**TASK TO CARRY OUT:** Below is a listing. Quote from it, exactly, the lines from the one containing "O 6.473 -3.109 10.367" down to the one containing "O 3.285 -0.48 4.14", both ends included, and nothing else.

Segment Start: SOURCE INFORMATION

O 9.955 -2.901 10.178
O 9.889 -0.463 10.152
O 3.304 -0.445 10.18
O 6.473 -3.109 10.367
O 0.006 -9.474 10.78
O -0.03 -7.048 10.791
O 0.034 -2.899 10.806
O 6.665 -0.52 10.863
O -0.025 -0.431 10.938
Zr 0.02 -11.513 11.142
Si 3.295 -8.265 11.231
Zr 0.01 -4.999 11.224
Si 3.323 -1.662 11.247
Si 9.935 -1.675 11.241
Zr 6.682 -5.128 11.312
O 4.554 -4.996 11.613
O 2.109 -4.97 11.651
O 4.53 -8.293 12.3
O 2.082 -8.232 12.319
O 2.101 -1.675 12.321
O 4.577 -1.7 12.277
O 8.711 -1.695 12.326
O 11.169 -1.668 12.325
Si 3.344 -4.988 12.721
Zr 6.612 -1.613 12.819
O 6.649 -3.744 13.084
O 6.635 -6.195 13.158
O 3.323 -6.208 13.794
O 3.326 -3.767 13.787
Zr 3.372 -8.302 14.224
Si 6.633 -4.943 14.2
O 5.413 -4.951 15.268
O 7.841 -4.94 15.29

A periodic cell (AsO63Si16Zr16, charge +4, atomic moments summing to 0.7 μB), relaxed in r2SCAN:
96
Lattice="6.6226 -6.6226 5.988 6.6226 6.6226 5.988 -6.6226 -6.6226 5.988" pbc="T T T"
O 1.201 -1.652 2.613
O -1.218 -1.756 2.67
Si 0.015 -1.705 3.729
Zr 3.366 1.613 3.751
O 3.327 -2.937 4.145
O 3.285 -0.48 4.14
O 0.046 -2.908 4.804
O -0.02 -0.458 4.776
Zr 0.002 -4.953 5.225
Si 3.287 -1.701 5.21
O 2.172 -4.967 5.555
O -4.507 -5.029 5.667
O -2.062 -4.973 5.656
O 2.101 1.64 5.694
O 4.551 1.606 5.66
O 4.723 -5.096 6.119
O 2.067 -1.653 6.289
O 4.511 -1.712 6.274
Zr 6.591 -1.606 6.62
Si -3.276 -4.995 6.739
Si 3.338 1.634 6.739
Zr 6.672 4.765 6.7
Si 3.182 -4.936 6.777
Zr 0.003 -1.68 6.754
O 0.047 -6.167 7.145
O 0.031 -3.745 7.148
O 6.786 -3.687 7.118
O 6.686 0.393 7.145
O 6.604 2.802 7.13
As 5.591 -6.008 7.515
O -3.268 -6.22 7.796
O 3.174 -6.186 7.831
O -3.306 -3.77 7.801
O 3.162 -3.725 7.818
O 3.313 0.429 7.814
O 3.364 2.854 7.809
Zr 3.284 -8.361 8.245
Zr -3.303 -8.291 8.212
Si 0.001 -4.951 8.223
Zr 3.26 -1.63 8.213
Si 6.617 1.594 8.218
O -1.219 -8.252 8.63
O 1.212 -8.276 8.646
O 5.373 -1.511 8.57
Si 6.945 -3.815 8.732
O 7.748 -2.053 8.672
O -1.215 -1.627 8.678
O 1.203 -1.597 8.676
O 5.464 -4.865 8.894
O -1.21 -4.968 9.29
O 1.198 -4.965 9.321
O 7.911 -4.932 9.333
O 5.423 1.595 9.307
O 7.84 1.616 9.269
Zr 9.893 1.626 9.593
Si -0.013 -8.256 9.7
Zr 3.219 -4.949 9.741
Si 6.509 -1.589 9.692
Zr 3.347 1.631 9.721
Si -0.001 -1.601 9.762
O 3.354 -7.071 10.131
O 3.343 -2.879 10.126
O 9.975 -2.9 10.148
O 9.894 -0.451 10.126
O 3.28 -9.516 10.159
O 3.318 -0.439 10.155
O 6.426 -3.13 10.31
O -0.021 -9.474 10.763
O -0.008 -7.047 10.767
O 0.011 -2.874 10.79
O 6.677 -0.52 10.835
O 0.013 -0.414 10.898
Zr 0.147 -11.499 11.145
Si 3.318 -8.28 11.225
Zr -0.005 -4.984 11.191
Si 3.342 -1.669 11.21
Si 9.925 -1.675 11.212
Zr 6.686 -5.109 11.31
O 2.102 -4.965 11.621
O 4.556 -5.003 11.55
O 2.099 -8.252 12.305
O 4.548 -8.315 12.297
O 2.119 -1.687 12.288
O 4.587 -1.692 12.253
O 8.686 -1.746 12.272
O 11.149 -1.624 12.301
Si 3.352 -4.994 12.659
Zr 6.631 -1.608 12.796
O 6.597 -3.745 13.092
O 6.603 -6.182 13.167
O 3.333 -6.209 13.745
O 3.346 -3.779 13.742
Zr 3.372 -8.322 14.207
Si 6.601 -4.934 14.219
O 5.408 -4.955 15.342
O 7.852 -4.921 15.262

Segment End: SOURCE INFORMATION

**SOLUTION TO THIS EXERCISE:**
O 6.473 -3.109 10.367
O 0.006 -9.474 10.78
O -0.03 -7.048 10.791
O 0.034 -2.899 10.806
O 6.665 -0.52 10.863
O -0.025 -0.431 10.938
Zr 0.02 -11.513 11.142
Si 3.295 -8.265 11.231
Zr 0.01 -4.999 11.224
Si 3.323 -1.662 11.247
Si 9.935 -1.675 11.241
Zr 6.682 -5.128 11.312
O 4.554 -4.996 11.613
O 2.109 -4.97 11.651
O 4.53 -8.293 12.3
O 2.082 -8.232 12.319
O 2.101 -1.675 12.321
O 4.577 -1.7 12.277
O 8.711 -1.695 12.326
O 11.169 -1.668 12.325
Si 3.344 -4.988 12.721
Zr 6.612 -1.613 12.819
O 6.649 -3.744 13.084
O 6.635 -6.195 13.158
O 3.323 -6.208 13.794
O 3.326 -3.767 13.787
Zr 3.372 -8.302 14.224
Si 6.633 -4.943 14.2
O 5.413 -4.951 15.268
O 7.841 -4.94 15.29

A periodic cell (AsO63Si16Zr16, charge +4, atomic moments summing to 0.7 μB), relaxed in r2SCAN:
96
Lattice="6.6226 -6.6226 5.988 6.6226 6.6226 5.988 -6.6226 -6.6226 5.988" pbc="T T T"
O 1.201 -1.652 2.613
O -1.218 -1.756 2.67
Si 0.015 -1.705 3.729
Zr 3.366 1.613 3.751
O 3.327 -2.937 4.145
O 3.285 -0.48 4.14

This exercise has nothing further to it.